Alternattiva Demokatika (AD) yesterday presented a proposal for the construction of 40 floating offshore wind-farms off Sikka l-Bajda, the installation of 50,000 solar panels and 5,000 photovoltaic units over the next five years, which would create at least 545 green jobs in Malta.
AD spokesperson Ralph Cassar said that the party was in favour of a mix of different sources of energy.
“Today, as one example of the potential of creating new jobs in the sector of wind farms only, we are presenting a scenario in which all the 10 per cent from renewable energy by 2020 according to the Renewables Directive is obtained from wind, amounting to approximately 338,000 MWh of electrical energy,” Cassar told journalists.
He explained how this demand could be met by installing approximately forty 3.6 megawatt wind turbines of off-shore platforms. Part of this amount could be also obtained from land-based wind farms.
Such an offshore platform wind farm would cost a little bit more than €390 million spread over 25 years and would generate electricity at €0.083 per unit, as against the current energy costs for Enemalta at €0.17 per unit.
“This is even cheaper than energy generated from oil and that is excluding the social costs of pollution and other hidden costs,” Cassar insisted.
Such a venture had potential in the employment sector, since these wind turbines would have to be assembled on-shore and would require periodic maintenance, he said.
According to the America Wind Energy Association, the job figure for land based wind farms was of 4.8 jobs per MW installed. “Hence, it was estimated this project could create from 160 to 230 full-time jobs in the medium-term,” Cassar explained.
He added that this was “a conservative estimate and did not take into account the possibility of jobs if wind turbines are actually manufactured in Malta for the international market”.
Moreover, a wind farm off the Northern coast of Gozo could also create much needed jobs in the region.
“It is a well known fact that no industry in Malta caters for the Maltese market only and these jobs can be sustained if wind turbines are manufactured in Malta,” the AD spokesperson insisted.
The demand in this sector was high and Malta “should grab this opportunity to grab a part of the market which can provide jobs for a significant number of people from labourers, to technicians to engineers for years to come,” Cassar added.
“The number of people employed in this sector could only increase,” he said.
AD has also proposed schemes to have 50,000 solar water heaters and 5,000 photovoltaic panels installed in Malta and Gozo in the next five years.
On his part, AD Chairperson and MEP candidate Arnold Cassola said: “It is important that we develop such projects to ensure increased job creation through solar water heating, photovoltaic and wind energy”.
The AD chief insisted that one had to ensure that these appliances and equipment were in the long run manufactured and produced locally. “This will also create sustainable jobs throughout the value chain and reduce the cost of these technologies,” he added.
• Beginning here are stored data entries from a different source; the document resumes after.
Relaxed structures from a DFT study of SiH3(NMe2) adsorbed on bare anatase TiO2(101)

They can include metastable forms and reference structures, such as a clean host or a free molecule. Learned potentials proposed many of the starting structures, and made any amorphous part.

A slab (C2H9NO96SiTi48), relaxed in r2SCAN+rVV10 with the first 36 atoms held:
157
Lattice="11.3252 0 0 0 10.2475 0 0 0 34" pbc="T T F"
O 3.773 1.525 5
O 7.548 1.525 5
O 11.323 1.525 5
O 1.885 6.649 5
O 5.661 6.649 5
O 9.436 6.649 5
O 1.886 3.627 5.66
O 5.661 3.627 5.66
O 9.436 3.627 5.66
O 3.773 8.751 5.66
O 7.548 8.751 5.66
O 11.323 8.751 5.66
Ti 3.774 3.12 5.878
Ti 7.549 3.12 5.878
Ti 11.324 3.12 5.878
Ti 1.886 8.243 5.878
Ti 5.661 8.243 5.878
Ti 9.436 8.243 5.878
Ti 3.773 0.345 6.408
Ti 7.548 0.345 6.408
Ti 11.323 0.345 6.408
O 3.773 5.083 6.402
O 7.548 5.083 6.402
O 11.323 5.083 6.402
Ti 1.885 5.469 6.408
Ti 5.66 5.469 6.408
Ti 9.435 5.469 6.408
O 1.886 10.207 6.402
O 5.661 10.207 6.402
O 9.436 10.207 6.402
O 3.773 2.171 7.378
O 7.549 2.171 7.378
O 11.324 2.171 7.378
O 1.886 7.295 7.378
O 5.661 7.295 7.378
O 9.436 7.295 7.378
O 7.548 10.165 8.449
O 1.886 5.035 8.46
O 5.659 5.039 8.451
O 9.437 5.04 8.45
O 3.774 10.166 8.451
O 11.324 10.166 8.451
Ti -0.001 1.671 9.32
Ti 3.772 1.671 9.321
Ti 7.548 1.672 9.32
Ti 1.887 6.778 9.318
Ti 5.66 6.794 9.321
Ti 9.437 6.795 9.321
O 1.886 2.07 9.373
O 5.661 2.071 9.37
O 9.436 2.071 9.37
O 0.001 7.191 9.372
O 3.772 7.191 9.373
O 7.549 7.193 9.369
O 7.548 3.565 9.947
O 11.324 3.564 9.949
O 1.887 8.688 9.939
O 5.661 8.689 9.938
O 9.437 8.689 9.938
O 3.773 3.564 9.95
Ti 1.886 3.942 10.021
Ti 5.66 3.951 9.991
Ti 9.436 3.952 9.99
Ti 0.004 9.072 9.988
Ti 3.769 9.073 9.988
Ti 7.549 9.074 9.985
O 0.003 0.613 10.846
O 3.769 0.612 10.845
O 7.548 0.609 10.841
O 1.888 5.727 10.85
O 5.663 5.733 10.844
O 9.436 5.734 10.843
O 1.884 3.515 11.991
O 5.653 3.529 11.962
O 9.442 3.529 11.96
O 3.776 8.658 11.954
O 7.549 8.654 11.953
O 11.323 8.657 11.953
Ti 0.002 0.198 12.804
Ti 3.769 0.195 12.809
Ti 7.547 0.192 12.805
Ti 1.889 5.284 12.81
Ti 5.662 5.314 12.812
Ti 9.439 5.315 12.813
O 1.885 0.58 12.876
O 5.659 0.577 12.859
O 9.438 0.581 12.858
O 0.002 5.694 12.859
O 3.775 5.694 12.861
O 7.55 5.697 12.859
O 7.547 2.072 13.424
O 1.888 7.194 13.417
O 5.662 7.193 13.43
O 9.439 7.193 13.427
O 3.773 2.066 13.46
O 11.324 2.064 13.471
Ti 5.661 2.47 13.485
Ti 9.435 2.472 13.481
Ti 0.009 7.586 13.466
Ti 3.767 7.589 13.469
Ti 7.55 7.595 13.474
Ti 1.887 2.453 13.579
O 0.008 9.345 14.343
O 3.764 9.349 14.346
O 7.551 9.35 14.342
O 1.889 4.235 14.369
O 5.667 4.226 14.354
O 9.442 4.231 14.352
O 5.669 1.977 15.431
O 9.394 1.99 15.423
O 0.009 7.105 15.415
O 3.762 7.104 15.412
O 7.555 7.101 15.425
O 1.9 1.985 15.515
Ti 0.002 8.953 16.348
Ti 1.891 3.798 16.392
Ti 5.67 3.813 16.389
Ti 9.449 3.816 16.393
O 0 4.212 16.392
O 3.783 4.201 16.398
O 7.559 4.202 16.394
Ti 3.778 8.943 16.367
Ti 7.546 8.927 16.383
O 1.893 9.343 16.428
O 5.664 9.332 16.359
O 9.43 9.322 16.373
Ti 5.668 1.034 16.931
Ti 9.418 1.032 16.909
Ti 0.01 6.171 16.921
Ti 3.775 6.156 16.909
Ti 7.555 6.155 16.924
O 11.303 0.545 17.086
Ti 1.884 1.013 17.126
O 5.67 5.652 17.145
O 3.795 0.522 17.197
O 7.545 0.517 17.172
O 1.892 5.676 17.152
O 9.443 5.658 17.157
O 5.682 2.638 17.803
O 9.458 2.627 17.802
O 3.818 7.757 17.779
O 7.543 7.759 17.799
O 11.319 7.782 17.785
O 1.885 2.718 17.854
H 1.781 8.686 19.168
N 1.74 0.539 19.416
H 3.35 9.412 19.529
H 11.104 10.006 19.511
H 11.2 1.54 19.573
H 3.987 2.007 19.635
C 2.287 9.451 19.757
C 0.339 0.61 19.902
Si 2.679 1.804 20.281
H 1.889 3.039 20.431
H 2.143 9.237 20.821
H 0.311 0.559 20.998
H 2.886 1.23 21.64

A slab (C2H9NO96SiTi48), relaxed in r2SCAN+rVV10 with the first 36 atoms held:
157
Lattice="11.3252 0 0 0 10.2475 0 0 0 34" pbc="T T F"
O 3.773 1.525 5
O 7.548 1.525 5
O 11.323 1.525 5
O 1.885 6.649 5
O 5.661 6.649 5
O 9.436 6.649 5
O 1.886 3.627 5.66
O 5.661 3.627 5.66
O 9.436 3.627 5.66
O 3.773 8.751 5.66
O 7.548 8.751 5.66
O 11.323 8.751 5.66
Ti 3.774 3.12 5.878
Ti 7.549 3.12 5.878
Ti 11.324 3.12 5.878
Ti 1.886 8.243 5.878
Ti 5.661 8.243 5.878
Ti 9.436 8.243 5.878
Ti 3.773 0.345 6.408
Ti 7.548 0.345 6.408
Ti 11.323 0.345 6.408
O 3.773 5.083 6.402
O 7.548 5.083 6.402
O 11.323 5.083 6.402
Ti 1.885 5.469 6.408
Ti 5.66 5.469 6.408
Ti 9.435 5.469 6.408
O 1.886 10.207 6.402
O 5.661 10.207 6.402
O 9.436 10.207 6.402
O 3.773 2.171 7.378
O 7.549 2.171 7.378
O 11.324 2.171 7.378
O 1.886 7.295 7.378
O 5.661 7.295 7.378
O 9.436 7.295 7.378
O 1.886 5.044 8.447
O 5.661 5.045 8.448
O 9.436 5.044 8.448
O 0 10.159 8.46
O 3.773 10.158 8.463
O 7.548 10.162 8.452
Ti 3.772 1.65 9.316
Ti 0 1.657 9.318
Ti 7.548 1.673 9.32
Ti 1.886 6.8 9.318
Ti 5.66 6.799 9.319
Ti 9.438 6.799 9.319
O 1.887 2.065 9.372
O 5.659 2.066 9.372
O 9.437 2.067 9.372
O -0.001 7.197 9.372
O 3.773 7.196 9.373
O 7.549 7.197 9.369
O -0.001 3.566 9.931
O 3.773 3.566 9.933
O 7.548 3.565 9.932
Ti 1.888 3.947 9.978
Ti 5.654 3.948 9.981
Ti 9.44 3.949 9.982
O 1.886 8.686 9.961
O 5.661 8.688 9.955
O 9.436 8.689 9.954
Ti -0.001 9.07 10.021
Ti 3.774 9.065 10.034
Ti 7.549 9.076 9.991
O 0 0.609 10.849
O 7.548 0.61 10.844
O 1.889 5.737 10.842
O 5.656 5.739 10.842
O 9.441 5.738 10.842
O 3.771 0.607 10.852
O 1.883 3.539 11.945
O 5.662 3.54 11.945
O 9.436 3.538 11.947
O 0.001 8.649 11.988
O 3.774 8.644 11.999
O 7.548 8.652 11.964
Ti -0.001 0.173 12.812
Ti 3.771 0.159 12.808
Ti 7.548 0.199 12.809
Ti 1.889 5.336 12.793
Ti 5.656 5.333 12.797
Ti 9.442 5.331 12.8
O 1.886 0.574 12.869
O 5.658 0.575 12.859
O 9.436 0.579 12.857
O 0.001 5.713 12.869
O 3.774 5.712 12.874
O 7.549 5.716 12.854
O 0.001 2.077 13.422
O 3.77 2.078 13.412
O 7.547 2.074 13.425
Ti 1.889 2.472 13.448
Ti 5.648 2.469 13.451
Ti 9.444 2.472 13.457
O 1.889 7.194 13.463
O 5.658 7.193 13.475
O 9.439 7.193 13.474
Ti 7.549 7.6 13.486
Ti 0.004 7.587 13.567
Ti 3.771 7.574 13.609
O 1.895 4.235 14.336
O 5.648 4.234 14.334
O 9.444 4.233 14.333
O 3.772 9.368 14.375
O 7.549 9.362 14.351
O 11.32 9.373 14.365
O 1.892 2.018 15.421
O 5.637 2 15.4
O 9.445 2.001 15.414
O 7.539 7.122 15.435
O 0.055 7.129 15.492
O 3.737 7.117 15.532
Ti 1.887 3.807 16.325
Ti 5.667 3.821 16.336
Ti 9.434 3.818 16.349
O 7.547 4.217 16.342
O 0.021 4.282 16.374
O 3.752 4.288 16.418
Ti 3.766 8.933 16.387
Ti 11.322 8.943 16.393
Ti 7.548 8.97 16.38
O 1.885 9.35 16.426
O 5.665 9.352 16.377
O 9.43 9.359 16.374
Ti 1.886 1.05 16.923
Ti 5.652 1.044 16.897
Ti 9.444 1.053 16.917
Ti 7.547 6.193 16.938
O 3.773 0.579 17.142
O 7.549 0.557 17.137
O 11.323 0.574 17.141
Ti 11.2 6.173 17.091
O 5.708 5.652 17.22
O 9.392 5.663 17.168
Ti 3.892 6.168 17.204
O 1.876 5.66 17.474
O 1.876 2.671 17.773
O 5.697 2.657 17.752
O 9.44 2.673 17.773
O 7.547 7.788 17.804
O 11.236 7.853 17.836
O 3.831 7.88 17.86
H 0.1 5.567 18.856
H 3.724 3.505 18.986
Si 1.713 5.617 19.22
N 3.599 5.601 19.311
H 5.202 4.252 19.612
C 4.112 4.262 19.662
H 1.519 6.908 19.915
H 1.494 4.365 19.983
H 3.763 7.553 20.113
H 5.247 6.59 20.188
C 4.158 6.557 20.284
H 3.806 4.001 20.681
H 3.911 6.241 21.304

A slab (C2H9NO96SiTi48), relaxed in r2SCAN+rVV10 with the first 36 atoms held:
157
Lattice="11.3252 0 0 0 10.2475 0 0 0 34" pbc="T T F"
O 3.773 1.525 5
O 7.548 1.525 5
O 11.323 1.525 5
O 1.885 6.649 5
O 5.661 6.649 5
O 9.436 6.649 5
O 1.886 3.627 5.66
O 5.661 3.627 5.66
O 9.436 3.627 5.66
O 3.773 8.751 5.66
O 7.548 8.751 5.66
O 11.323 8.751 5.66
Ti 3.774 3.12 5.878
Ti 7.549 3.12 5.878
Ti 11.324 3.12 5.878
Ti 1.886 8.243 5.878
Ti 5.661 8.243 5.878
Ti 9.436 8.243 5.878
Ti 3.773 0.345 6.408
Ti 7.548 0.345 6.408
Ti 11.323 0.345 6.408
O 3.773 5.083 6.402
O 7.548 5.083 6.402
O 11.323 5.083 6.402
Ti 1.885 5.469 6.408
Ti 5.66 5.469 6.408
Ti 9.435 5.469 6.408
O 1.886 10.207 6.402
O 5.661 10.207 6.402
O 9.436 10.207 6.402
O 3.773 2.171 7.378
O 7.549 2.171 7.378
O 11.324 2.171 7.378
O 1.886 7.295 7.378
O 5.661 7.295 7.378
O 9.436 7.295 7.378
O 9.438 5.041 8.449
O 7.548 10.164 8.45
O 1.887 5.037 8.458
O 5.66 5.041 8.451
O 3.773 10.165 8.454
O 11.323 10.165 8.455
Ti 3.776 1.668 9.322
Ti 7.549 1.67 9.321
Ti 11.323 1.667 9.322
Ti 1.885 6.784 9.306
Ti 5.659 6.796 9.321
Ti 9.436 6.796 9.32
O 1.887 2.07 9.373
O 5.661 2.07 9.372
O 9.437 2.069 9.371
O -0.001 7.194 9.372
O 3.77 7.193 9.372
O 7.548 7.195 9.367
O -0.001 3.564 9.944
O 3.774 3.564 9.948
O 7.549 3.565 9.944
O 1.885 8.689 9.943
O 5.659 8.689 9.943
O 9.437 8.689 9.944
Ti 1.886 3.934 10.02
Ti 5.661 3.953 9.991
Ti 9.437 3.951 9.989
Ti 0.002 9.074 9.999
Ti 3.768 9.073 9.997
Ti 7.548 9.074 9.989
O 3.767 0.612 10.849
O 7.548 0.609 10.842
O 1.882 5.735 10.842
O 5.661 5.736 10.842
O 9.431 5.734 10.841
O 0.008 0.614 10.851
O 1.886 3.529 11.989
O 5.658 3.536 11.96
O 9.449 3.53 11.955
O 3.772 8.658 11.965
O 7.546 8.654 11.957
O 11.323 8.659 11.965
Ti 3.779 0.192 12.814
Ti 7.55 0.191 12.809
Ti 11.323 0.194 12.82
Ti 1.881 5.316 12.765
Ti 5.656 5.323 12.81
Ti 9.432 5.321 12.806
O 3.769 5.71 12.85
O 1.888 0.588 12.893
O 5.66 0.577 12.864
O 9.44 0.579 12.861
O 7.544 5.704 12.855
O 11.321 5.707 12.855
O 7.549 2.076 13.411
O 1.882 7.203 13.438
O 5.659 7.197 13.44
O 9.433 7.196 13.432
O 0 2.069 13.476
O 3.779 2.072 13.451
Ti 5.663 2.477 13.483
Ti 9.435 2.476 13.481
Ti 0 7.595 13.491
Ti 3.763 7.592 13.492
Ti 7.546 7.598 13.483
Ti 1.891 2.441 13.58
O 9.42 4.231 14.341
O 7.549 9.352 14.345
O 5.647 4.234 14.351
O 1.884 4.285 14.35
O 0.003 9.352 14.354
O 3.768 9.351 14.354
O 5.701 1.99 15.426
O 9.392 1.984 15.426
O 3.782 7.105 15.439
O 7.554 7.1 15.433
O 11.302 7.11 15.44
O 1.933 2.085 15.51
Ti 1.885 3.851 16.24
O 11.308 4.242 16.318
Ti 5.661 3.817 16.387
Ti 9.443 3.821 16.378
O 3.766 4.204 16.412
O 7.547 4.201 16.385
Ti 3.809 8.943 16.381
Ti 7.55 8.918 16.395
Ti 11.285 8.929 16.392
O 1.882 9.342 16.417
O 5.675 9.318 16.367
O 9.421 9.316 16.367
Ti 5.676 1.04 16.924
Ti 9.418 1.042 16.929
Ti 7.549 6.149 16.934
Ti 11.319 6.158 16.947
Ti 3.769 6.17 16.957
O 3.812 0.543 17.096
O 11.282 0.526 17.124
Ti 1.873 0.878 17.102
O 1.881 5.688 17.115
O 7.55 0.516 17.182
O 9.428 5.646 17.174
O 5.665 5.652 17.155
O 5.657 2.64 17.803
O 9.476 2.647 17.797
O 3.796 7.784 17.804
O 7.545 7.754 17.808
O 11.301 7.771 17.809
O 1.693 2.801 17.882
H 1.967 0.593 18.782
H 0.425 4.541 19.214
H 4.102 5.198 19.274
Si 1.331 3.369 19.405
H 2.519 5.949 19.679
C 3.274 5.237 20.013
H 4.51 2.829 20.123
H 0.696 2.279 20.163
N 2.701 3.932 20.243
C 3.653 2.975 20.793
H 3.17 2.008 20.943
H 3.726 5.632 20.93
H 4.025 3.327 21.761
Relaxed structures: Pm-3m ErMg(110) on P4mm PbTiO3(100)

3 cells of ErMg(110) on 4 of PbTiO3(100), with [001] along [010]; the film is strained by +4.0% and +3.9% in the plane and −1.8% along its normal. The learned potential PET-MAD placed the film on the substrate, for up to three pairs of terminations. DFT then relaxed up to 6 Å on each side of the interface, with the rest of the substrate held and the rest of the film rigid, and the same atoms of each slab alone.

The interface (15 Er, 15 Mg, 60 O, 20 Pb and 20 Ti atoms), relaxed in r2SCAN+rVV10:
130
Lattice="3.8953 0 0 0 16.5318 0 0 0 44.8" pbc="T T F"
O 1.945 2.581 7.094
Pb 0.01 3.959 7.106
O 1.945 6.714 7.094
Pb 0.01 8.092 7.106
O 1.945 10.847 7.094
Pb 0.01 12.225 7.106
O 1.945 14.98 7.094
Pb 0.01 16.358 7.106
Ti 1.952 2.214 8.942
Ti 1.952 6.347 8.942
Ti 1.952 10.479 8.942
Ti 1.952 14.613 8.942
O 1.941 0.439 8.955
O 3.893 2.579 8.974
O 1.941 4.572 8.955
O 3.893 6.712 8.974
O 1.941 8.704 8.955
O 3.893 10.844 8.974
O 1.941 12.838 8.955
O 3.893 14.977 8.974
O 1.944 2.558 10.946
O 1.944 6.691 10.946
O 1.944 10.824 10.946
O 1.944 14.957 10.946
Pb 0.008 4.118 10.97
Pb 0.008 8.251 10.97
Pb 0.008 12.384 10.97
Pb 0.008 16.517 10.97
O 1.948 0.443 12.88
Ti 1.948 2.231 12.88
O 0 2.542 12.88
O 1.948 4.576 12.88
Ti 1.948 6.364 12.88
O 0 6.676 12.88
O 1.948 8.709 12.88
Ti 1.948 10.496 12.88
O 0 10.808 12.88
O 1.948 12.842 12.88
Ti 1.948 14.629 12.88
O 0 14.941 12.88
Pb 0 0.016 14.827
O 1.948 2.542 14.827
Pb 0 4.149 14.827
O 1.948 6.676 14.827
Pb 0 8.282 14.827
O 1.948 10.808 14.827
Pb 0 12.415 14.827
O 1.948 14.941 14.827
O 1.948 0.443 16.775
Ti 1.948 2.231 16.775
O 0 2.542 16.775
O 1.948 4.576 16.775
Ti 1.948 6.364 16.775
O 0 6.676 16.775
O 1.948 8.709 16.775
Ti 1.948 10.496 16.775
O 0 10.808 16.775
O 1.948 12.842 16.775
Ti 1.948 14.629 16.775
O 0 14.941 16.775
Pb 0 0.016 18.723
O 1.948 2.542 18.723
Pb 0 4.149 18.723
O 1.948 6.676 18.723
Pb 0 8.282 18.723
O 1.948 10.808 18.723
Pb 0 12.415 18.723
O 1.948 14.941 18.723
Ti 1.948 2.297 20.671
O 1.948 4.544 20.739
Ti 1.948 6.36 20.677
O 0 6.68 20.704
O 1.948 8.711 20.733
Ti 1.948 10.525 20.67
O 0 10.851 20.715
Ti 1.948 14.675 20.66
O 0 14.98 20.743
O 1.948 0.457 20.803
O 0.001 2.557 20.762
O 1.948 12.86 20.751
Pb 0.001 8.288 22.44
Pb 0.001 12.477 22.44
Pb 0 0.068 22.457
Pb 0.001 4.113 22.576
O 1.948 2.609 22.717
O 1.949 6.694 22.662
O 1.948 10.869 22.673
O 1.949 14.943 22.751
Ti 1.95 1.896 24.537
Ti 1.95 6.65 24.631
Ti 1.95 10.64 24.593
Ti 1.949 14.741 24.609
O 0.001 2.446 24.715
O 0.002 6.805 24.7
O 1.95 8.724 24.767
O 0.002 10.783 24.881
O 0.002 14.592 24.867
O 1.95 12.782 24.988
O 1.95 0.137 25.131
O 1.95 4.983 25.627
Er 0.003 8.645 26.065
Er 0.002 12.732 26.123
Er 0.003 3.981 26.287
Mg 1.954 0.233 27.146
Mg 1.951 6.206 27.481
Mg 1.951 10.703 27.711
Mg 1.952 13.961 29.107
Mg 1.952 2.927 29.213
Mg 1.952 8.444 29.585
Er 0.005 0.148 29.778
Er 0.004 5.574 29.829
Er 0.004 11.376 29.887
Mg 1.952 0.188 32.279
Er 0.005 2.943 32.279
Mg 1.952 5.699 32.279
Er 0.005 8.454 32.279
Mg 1.952 11.209 32.279
Er 0.005 13.964 32.279
Mg 1.954 2.945 34.886
Mg 1.954 8.456 34.886
Mg 1.954 13.966 34.886
Er 0.001 0.187 34.964
Er 0.001 5.697 34.964
Er 0.001 11.208 34.964
Er 0.002 2.934 37.432
Er 0.002 8.445 37.432
Er 0.002 13.955 37.432
Mg 1.95 0.181 37.598
Mg 1.95 5.692 37.598
Mg 1.95 11.202 37.598

The strained slab of Pm-3m ErMg(110) alone (15 Er and 15 Mg atoms), relaxed in r2SCAN+rVV10:
30
Lattice="3.8953 0 0 0 16.5318 0 0 0 24" pbc="T T F"
Mg 1.969 0.414 6.717
Mg 1.969 5.925 6.717
Mg 1.969 11.436 6.716
Er 0.022 3.17 6.957
Er 0.022 8.681 6.957
Er 0.022 14.19 6.958
Er 0.021 0.417 9.311
Er 0.021 5.927 9.311
Er 0.021 11.438 9.311
Mg 1.969 3.173 9.46
Mg 1.969 8.683 9.46
Mg 1.969 14.194 9.46
Mg 1.97 0.408 12.002
Er 0.022 3.163 12.002
Mg 1.97 5.919 12.002
Er 0.022 8.674 12.002
Mg 1.97 11.429 12.002
Er 0.022 14.185 12.002
Mg 1.971 3.165 14.61
Mg 1.971 8.676 14.61
Mg 1.971 14.186 14.61
Er 0.018 0.407 14.688
Er 0.018 5.918 14.688
Er 0.018 11.428 14.688
Er 0.019 3.155 17.156
Er 0.019 8.665 17.156
Er 0.019 14.176 17.156
Mg 1.967 0.401 17.322
Mg 1.967 5.912 17.322
Mg 1.967 11.423 17.322

The interface (15 Er, 15 Mg, 60 O, 20 Pb and 20 Ti atoms), relaxed in r2SCAN+rVV10:
130
Lattice="3.8953 0 0 0 16.5318 0 0 0 44.8" pbc="T T F"
O 0.003 2.51 7.009
O 0.003 6.643 7.009
O 0.003 10.776 7.009
O 0.003 14.909 7.009
O 1.948 0.468 7.12
O 1.948 4.601 7.12
O 1.948 8.734 7.12
O 1.948 12.867 7.12
Ti 1.946 2.236 7.198
Ti 1.946 6.369 7.198
Ti 1.946 10.502 7.198
Ti 1.946 14.635 7.198
Pb 0 0.076 8.863
Pb 0 4.209 8.863
Pb 0 8.342 8.863
Pb 0 12.475 8.863
O 1.948 2.512 9.008
O 1.948 6.645 9.008
O 1.948 10.778 9.008
O 1.948 14.911 9.008
O 1.946 0.462 10.973
Ti 1.941 2.227 10.993
O 0.001 2.549 10.97
O 1.946 4.594 10.973
Ti 1.941 6.36 10.993
O 0.001 6.682 10.97
O 1.946 8.727 10.973
Ti 1.941 10.492 10.993
O 0.001 10.815 10.97
O 1.946 12.86 10.973
Ti 1.941 14.626 10.993
O 0.001 14.948 10.97
Pb 0 0.016 12.907
O 1.948 2.542 12.907
Pb 0 4.149 12.907
O 1.948 6.676 12.907
Pb 0 8.282 12.907
O 1.948 10.808 12.907
Pb 0 12.415 12.907
O 1.948 14.941 12.907
O 1.948 0.443 14.854
Ti 1.948 2.231 14.854
O 0 2.542 14.854
O 1.948 4.576 14.854
Ti 1.948 6.364 14.854
O 0 6.676 14.854
O 1.948 8.709 14.854
Ti 1.948 10.496 14.854
O 0 10.808 14.854
O 1.948 12.842 14.854
Ti 1.948 14.629 14.854
O 0 14.941 14.854
Pb 0 0.016 16.802
O 1.948 2.542 16.802
Pb 0 4.149 16.802
O 1.948 6.676 16.802
Pb 0 8.282 16.802
O 1.948 10.808 16.802
Pb 0 12.415 16.802
O 1.948 14.941 16.802
O 1.948 0.443 18.75
Ti 1.948 2.231 18.75
O 0 2.542 18.75
O 1.948 4.576 18.75
Ti 1.948 6.364 18.75
O 0 6.676 18.75
O 1.948 8.709 18.75
Ti 1.948 10.496 18.75
O 0 10.808 18.75
O 1.948 12.842 18.75
Ti 1.948 14.629 18.75
O 0 14.941 18.75
Pb 0 0.064 20.641
Pb 0 12.432 20.648
O 1.947 14.959 20.634
O 1.948 2.533 20.682
Pb 0 4.098 20.736
O 1.948 6.706 20.738
Pb 0 8.251 20.709
O 1.948 10.78 20.738
O 3.895 14.944 22.544
O 1.948 0.384 22.563
Ti 1.948 2.152 22.637
O 0 2.415 22.587
O 1.948 4.538 22.628
O 1.948 12.845 22.562
Ti 1.948 14.655 22.557
Ti 1.948 6.284 22.693
O 0.001 6.715 22.698
Ti 1.949 10.624 22.687
O 1.949 8.833 22.844
O 0.001 10.886 22.762
O 1.946 14.956 24.449
Pb 0.001 8.351 24.472
Pb 0.002 12.683 24.451
O 1.949 2.299 24.624
Pb 0 16.309 24.558
O 1.949 6.622 24.654
Pb 0.001 3.927 24.774
O 1.949 11.1 24.754
Er 1.951 1.618 26.625
Er 1.952 6.353 26.715
Er 1.952 11.371 26.826
Mg 0.008 14.407 27.337
Mg 0.005 8.808 27.573
Mg 0.005 3.887 27.712
Mg 0.006 1.003 29.543
Mg 0.006 12.002 29.64
Mg 0.006 6.425 29.671
Er 1.956 14.778 29.85
Er 1.954 9.261 29.959
Er 1.954 3.664 30.063
Er 1.954 0.949 32.429
Mg 0.007 3.704 32.429
Er 1.954 6.459 32.429
Mg 0.007 9.214 32.429
Er 1.954 11.97 32.429
Mg 0.007 14.725 32.429
Mg 0.009 0.95 35.036
Mg 0.009 6.461 35.036
Mg 0.009 11.972 35.036
Er 1.95 3.703 35.114
Er 1.95 9.213 35.114
Er 1.95 14.724 35.114
Er 1.951 0.94 37.582
Er 1.951 6.45 37.582
Er 1.951 11.961 37.582
Mg 0.004 3.697 37.748
Mg 0.004 9.208 37.748
Mg 0.004 14.718 37.748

AD endorser Prof. Edward Mallia, from the University of Malta’s Physics Department lamented that at present, the feed-in tariffs offered by Enemalta Corporation was disadvantageous for the consumer, with the Corporation paying one kWh unit for each KWh unit purchased from the consumer, thus disincentivising the uptake of alternative energy sources.
“For instance, Germany and Italy offer a feed-in tariff of 1:3, paying the price of three units for each unit purchased from the consumer, making the purchase of alternative energy units a more attractive for consumers,” Mallia insisted.